One encryption key to rule them all
Law enforcement-themed TV shows tend to play pretty fast and loose with accurate depictions of technology, so it's only natural that their spiritual cousins in the form of spy shows often do the same. "Alias" and "24" are probably the most famous offenders, but one example that stands out in particular comes from a British contemporary of theirs, the BBC's "Spooks." (The show was renamed "MI-5" in the U.S. due to concerns most viewers would be more likely to think of "spook" more as an anti-Black racial slur.) In the show's third season, the seventh episode, "Outsiders," is egregious for relying on the premise that all internet encryption could be undone if bad actors simply acquired the right key.

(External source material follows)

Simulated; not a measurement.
{"material": "amorphous Hf₇₆Si₂₄ oxide", "family": "amorphous high-κ oxides", "design": {"base": "Hf", "second": "Si", "second_percent": 24, "third": null, "third_percent": 0, "fourth": null, "fourth_percent": 0, "nitrogen": 0}, "nominal_atomic_percent": {"Hf": 25.33, "O": 66.67, "Si": 8.0}, "method": "One cell of this glass, which learned potentials quenched from the melt and DFT then relaxed. One cell's values scatter about the glass's. Springs kept the hot anions from pairing. So fast a quench leaves more disorder than a real glass has, and the composition may really crystallise or unmix. VASP then calculated the cells in r²SCAN+rVV10 at one k-point, without spin. A cell counts as relaxed if no force is over 0.15 eV/Å. A learned potential proposes how the ions follow a strain or a field, and directions in which it slides are pinned. That can leave one cell's modulus a fifth too high. The moduli are Voigt's averages, an upper bound. Neighbours are counted within 1.32 times the cation's usual distance to its three nearest anions, and their means are over the cations. The mean bond length averages each kind of bond's median. The formation energy is from the elements' crystals and molecules, whose runs had their own cutoff and k-meshes, with no correction. The electrons' responses are plain r²SCAN's. The spectrum is of independent electrons on a finer mesh, with the empty bands raised by HSE06's shift. Tauc's line is fitted where α is 30,000 to 200,000 per cm, and no gap is given where it ends well below the cells' lowest transitions. The index is at 633 nm, from ε∞ in a finite field, with that spectrum's dispersion.", "check_against_measurements": {"summary": "Against measurements on dense films and bulk glasses of oxides and oxynitrides, this method's mean error, and its root-mean-square error in a change, were: density 1% low and 5% (45 cases); Young's modulus 18% low and 21% (29 cases); index 1% high and 3% (34 cases); dielectric constant κ 3% low and 37% (76 cases); Tauc gap 13% low and 23% (31 cases, and 1 with no value). Over amorphous materials of all sorts, they were 1% high and 2% for 50 bond lengths, and 1% high and 13% for 53 coordination numbers. No formation energy or thermal conductivity was compared.", "properties": {"density": {"bar": "met", "least_change_taken_as_resolved": "12%"}, "Young's modulus": {"bar": "missed, with an error in a change of 21% (23% among films), against a bar of 11% and 64% for predicting no change", "least_change_taken_as_resolved": "26%"}, "refractive index": {"bar": "missed, with an error in a change of 4.1% among films, against a bar of 3.5% and 19% for predicting no change", "least_change_taken_as_resolved": "7%"}, "dielectric constant κ": {"bar": "missed, with an error in a change of 37% (45% among films), against a bar of 15% and 90% for predicting no change", "least_change_taken_as_resolved": "57%"}, "Tauc gap": {"bar": "missed, with an error in a change of 23%, against a bar of 9% and 39% for predicting no change", "least_change_taken_as_resolved": "26%"}, "mean bond length": {"bar": "missed, with an error in a change of 2.7% among films, against a bar of 2% and 22% for predicting no change", "least_change_taken_as_resolved": "4%"}, "mean coordination number": {"bar": "missed, with an error in a change of 13% (15% among films), against a bar of 10% and 69% for predicting no change", "least_change_taken_as_resolved": "17%"}}}, "atoms_in_the_cell": {"Hf": 25, "O": 66, "Si": 8}, "density_g_per_cm3": 7.951, "youngs_modulus_gpa": 151.631, "mean_coordination": 5.97, "mean_bond_length_angstrom": 2.028, "formation_energy_ev_per_atom": -3.544, "static_dielectric_constant": 15.722, "refractive_index": 1.978, "tauc_gap_ev": 5.799, "bulk_modulus_gpa": 139.015, "shear_modulus_gpa": 57.514, "electronic_dielectric_constant": 3.815, "hse06_gap_between_levels_at_gamma_ev": 5.504, "failures": [], "structure_from_the_learned_potential": {"cubic_cell_side_angstrom": 10.742, "positions_angstrom": {"Hf": [[5.833, 1.058, 2.32], [10.544, 6.456, 3.047], [3.44, 8.654, 10.187], [7.892, 2.384, 5.487], [5.403, 0.237, 8.715], [2.968, 4.433, 3.709], [9.162, 1.732, 8.679], [1.327, 3.849, 7.991], [5.114, 5.444, 9.279], [3.2, 7.101, 6.514], [2.417, 5.478, 0.586], [10.132, 4.073, 0.53], [3.159, 9.261, 3.315], [0.986, 9.528, 5.743], [1.583, 0.675, 9.063], [7.239, 4.095, 2.698], [6.103, 9.279, 4.49], [1.77, 1.842, 1.921], [8.076, 7.059, 0.428], [5.064, 6.61, 2.094], [6.173, 7.876, 7.781], [0.651, 6.798, 8.716], [5.498, 4.387, 5.55], [8.268, 5.146, 8.274], [3.073, 1.46, 6.121]], "O": [[4.597, 0.543, 6.932], [10.232, 9.841, 1.259], [7.378, 4.417, 4.747], [7.534, 7.977, 4.853], [6.302, 8.024, 1.203], [8.999, 5.497, 10.156], [1.386, 0.213, 7.115], [9.66, 2.869, 4.582], [6.8, 6.624, 9.373], [5.186, 4.773, 3.307], [3.081, 6.125, 2.466], [1.035, 4.675, 9.934], [2.508, 3.774, 1.828], [10.102, 7.974, 9.851], [5.417, 9.042, 9.284], [8.132, 9.139, 0.099], [7.198, 1.307, 9.191], [9.054, 7.253, 2.112], [6.597, 4.043, 9.39], [0.985, 8.12, 2.704], [2.714, 2.353, 7.964], [4.7, 10.632, 3.596], [9.386, 9.109, 6.312], [0.277, 2.355, 8.931], [4.103, 1.897, 1.588], [5.047, 8.346, 6.159], [6.166, 2.753, 6.363], [3.6, 8.84, 1.36], [1.731, 10.56, 2.34], [0.898, 4.841, 4.121], [8.988, 0.912, 6.808], [1.012, 3.154, 6.16], [0.067, 2.34, 1.249], [8.57, 3.335, 7.432], [8.152, 6.933, 7.118], [4.341, 6.488, 0.163], [6.947, 2.179, 3.573], [6.642, 2.705, 1.102], [10.29, 5.333, 7.861], [4.227, 7.148, 8.35], [4.851, 8.014, 3.541], [3.469, 10.553, 9.31], [3.83, 4.103, 10.35], [10.094, 0.006, 9.411], [10.585, 9.982, 4.077], [2.052, 7.131, 10.119], [2.391, 1.865, 10.605], [6.776, 5.633, 1.426], [8.621, 2.892, 10.294], [2.236, 5.626, 7.675], [10.005, 6.913, 4.999], [3.694, 5.626, 5.315], [9.128, 4.494, 2.245], [7.336, 0.069, 5.254], [5.846, 5.5, 7.254], [0.551, 5.601, 1.4], [7.066, 10.041, 2.651], [2.458, 10.66, 4.89], [7.151, 9.737, 7.604], [5.108, 2.017, 9.874], [5.993, 0.003, 0.56], [1.348, 8.057, 7.289], [3.86, 3.049, 5.023], [2.382, 8.196, 4.962], [1.367, 9.646, 10.173], [1.555, 2.459, 3.839]], "Si": [[6.88, 2.631, 10.198], [0.425, 3.333, 4.669], [6.915, 9.523, 1.083], [10.438, 9.481, 10.41], [0.363, 9.632, 2.593], [8.806, 7.602, 5.759], [8.22, 10.271, 6.505], [3.872, 2.509, 0.056]]}}, "structure_relaxed_by_dft": {"cubic_cell_side_angstrom": 10.625, "positions_angstrom": {"Hf": [[5.839, 1.084, 2.26], [10.28, 6.296, 3.002], [3.464, 8.49, 10.034], [7.804, 2.354, 5.382], [5.397, 0.164, 8.565], [3.0, 4.605, 3.759], [9.113, 1.661, 8.492], [1.388, 3.715, 7.916], [5.13, 5.396, 9.298], [2.973, 7.006, 6.591], [2.464, 5.431, 0.669], [10.087, 4.003, 0.548], [2.883, 8.764, 3.224], [0.858, 9.288, 5.714], [1.611, 0.589, 8.869], [7.115, 4.177, 2.67], [5.372, 9.645, 5.07], [1.944, 1.777, 1.936], [8.077, 7.133, 0.314], [5.122, 6.835, 2.146], [6.12, 7.683, 7.61], [0.519, 6.534, 8.794], [5.483, 4.37, 5.535], [8.214, 5.0, 8.183], [2.919, 1.411, 5.842]], "O": [[4.609, 0.392, 6.528], [10.071, 9.867, 1.202], [7.359, 4.436, 4.741], [6.967, 7.993, 5.449], [6.401, 8.152, 1.268], [9.087, 5.515, 9.982], [1.331, 0.224, 6.89], [9.575, 2.729, 4.458], [6.776, 6.583, 9.326], [5.191, 4.937, 3.334], [3.061, 6.321, 2.562], [1.077, 4.574, 9.886], [2.575, 3.794, 1.964], [10.009, 7.858, 9.901], [5.408, 8.866, 9.146], [8.045, 9.159, 10.406], [7.202, 1.23, 9.105], [8.968, 7.309, 2.05], [6.615, 3.99, 9.24], [0.903, 8.037, 2.589], [2.794, 2.192, 7.767], [4.669, 0.087, 3.534], [9.226, 8.977, 6.169], [0.326, 2.278, 8.848], [4.094, 1.92, 1.461], [4.557, 8.32, 6.418], [6.092, 2.714, 6.335], [3.702, 8.622, 1.352], [1.746, 10.385, 2.306], [0.91, 4.658, 4.092], [8.886, 0.849, 6.631], [1.057, 2.975, 6.098], [0.222, 2.355, 1.324], [8.498, 3.218, 7.273], [8.237, 6.845, 7.253], [4.362, 6.403, 0.276], [6.762, 2.319, 3.547], [6.605, 2.769, 1.044], [10.253, 5.037, 7.736], [4.174, 6.935, 8.382], [4.757, 8.108, 3.75], [3.456, 10.33, 9.004], [3.773, 4.055, 10.204], [10.075, 10.551, 9.145], [10.447, 9.878, 4.038], [2.044, 7.013, 10.049], [2.389, 1.785, 10.408], [6.741, 5.72, 1.397], [8.616, 2.873, 10.123], [2.177, 5.52, 7.714], [9.5, 6.753, 4.833], [3.718, 5.599, 5.431], [9.06, 4.558, 2.262], [7.186, 0.097, 5.044], [5.941, 5.487, 7.211], [0.597, 5.539, 1.417], [7.37, 10.441, 2.164], [2.59, 10.135, 4.867], [6.945, 9.703, 7.401], [5.093, 2.029, 9.59], [5.729, 0.011, 0.33], [1.154, 7.927, 7.369], [3.815, 3.074, 4.92], [1.998, 7.759, 4.929], [1.418, 9.532, 10.115], [1.575, 2.095, 3.917]], "Si": [[6.873, 2.586, 10.051], [0.469, 3.134, 4.599], [6.917, 9.643, 0.834], [10.363, 9.405, 10.285], [0.295, 9.573, 2.531], [8.49, 7.5, 5.779], [8.061, 10.139, 6.282], [3.865, 2.445, 10.545]]}}, "run_times": ["melt and quench on the learned potential PET-MAD-S 1.6 (with VASP's single points, to correct its pressure), 5 runs (99 to 102 atoms): 3,611 to 7,002 s each on 4 vCPUs (AMD EPYC, Intel Xeon).", "r²SCAN+rVV10 relaxation in VASP, 6 runs (99 to 102 atoms): 273 to 834 s each on 16 vCPUs (AMD EPYC, Intel Xeon).", "r²SCAN response to a field in VASP, 4 runs (99 to 102 atoms): 1,213 to 1,761 s each on 16 vCPUs (AMD EPYC).", "r²SCAN+rVV10 force constants in VASP, 4 runs (99 to 102 atoms): 426 to 990 s each on 16 vCPUs (AMD EPYC, Intel Xeon).", "r²SCAN+rVV10 elastic constants in VASP, 6 runs (99 to 102 atoms): 722 to 1,336 s each on 16 vCPUs (AMD EPYC, Intel Xeon).", "HSE06 levels in VASP, 4 runs (99 to 102 atoms): 149 to 331 s each on 16 vCPUs (AMD EPYC, Intel Xeon).", "r²SCAN optical spectrum in VASP, 4 runs (99 to 102 atoms): 424 to 755 s each on 16 vCPUs (AMD EPYC, Intel Xeon).", "melt and quench on the learned potential PET-MAD-S 1.6 (99 atoms): 7,107 s on 4 vCPUs (AMD EPYC)."]}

Exactly what the central plot is takes a bit of time to uncover: First, poison is inserted into over-the-counter pain relievers at the automated assembly line level. Then traffic lights start going haywire, and calls to 999 (England's version of 911) are redirected to phone sex hotlines. At this point, Andrew Forrestal, a computer security expert on loan from sister agency GCHQ, realizes what the acts of sabotage have in common: All of the breached systems relied on "the G&J Algorithm," described as "the basis of virtually all internet electronic encryption," which can be hacked with a common key. Obviously, nothing like this exists in real life, and for good reason. Understandably, real-world encryption standards, like AES, aren't broken via a universal key.